With his populist touch, Kubiv is a former parliamentarian, commercial banker and one-time member of Komsomol, the Communist Youth League of Ukraine’s Soviet past. The central bank and its council have been a passage to the presidency in Ukraine – ex-president Viktor Yuschenko ran the NBU through the 1990s and the recently elected Petro Poroshenko was a council member – but Kubiv got the job primarily because of his leading role at Maidan.

"Although my background is banking," Kubiv tells Euromoney, "when I was the commandant of the Maidan protest in the trades union building, I never thought I would become the governor of the central bank."

The tieless central banker – he only wears one at international meetings, he tells Euromoney – adds: "I stayed at Maidan for 101 days, always communicating with the people. And I am very grateful for all the people, I could see it in their eyes; that they strongly believe this was a victory for them.

"The normal people today, from credit unions and insurance companies and commercial banks, wanted to meet the central bank governor on the street, and I couldn’t reject this idea I wanted to meet them too."

Kubiv placates the distraught depositors – for now – and they eventually move on. They didn’t get the money they demanded – Ukraine’s broken guarantee fund doesn’t cover their 'unofficial’ bank even if it had enough funds anyway – but they got Kubiv’s prayers, a sympathetic ear and a promise to work harder and fulfil the spirit of Maidan.

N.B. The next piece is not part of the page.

H interstitial near the amorphous Al2O3/amorphous InGa3Zn2O8 interface, d = 1.9 Å from interface 1 into a-Al2O3, bonding: 1 O (q = +1), 1 Ga (q = -1) by r2SCAN (remark: one site in one model; one charge is only metastable; the H stays a proton, with its electrons on the stack's own atoms; the same calculation in HSE06 missed its lab check) -> (+1/0) charge transition level above the VBM of amorphous InGa3Zn2O8 2.91 eV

But will that be enough, Euromoney asks?

"I told them what reforms we are making at the central bank," Kubiv says, "and I thanked them for their role in supporting the revolution, and they ordered me not to steal the country’s money. And I will not."

THE CARNEYS, YELLENS AND Draghis don’t do things like this but, with the spirit of Maidan still evident in Kiev, this was no stunt. Inside the NBU with Euromoney a few minutes later, Kubiv unexpectedly breaks down during our interview. "I saw dead people at Maidan," he remembers. "I took them in my arms, I closed the eyes of the dead with my own fingers. Even today, these memories hurt me and I have dreams about it every night." His eyes well with tears, and he takes a few moments to compose himself before resuming discussion of the profound problems that plague his nation.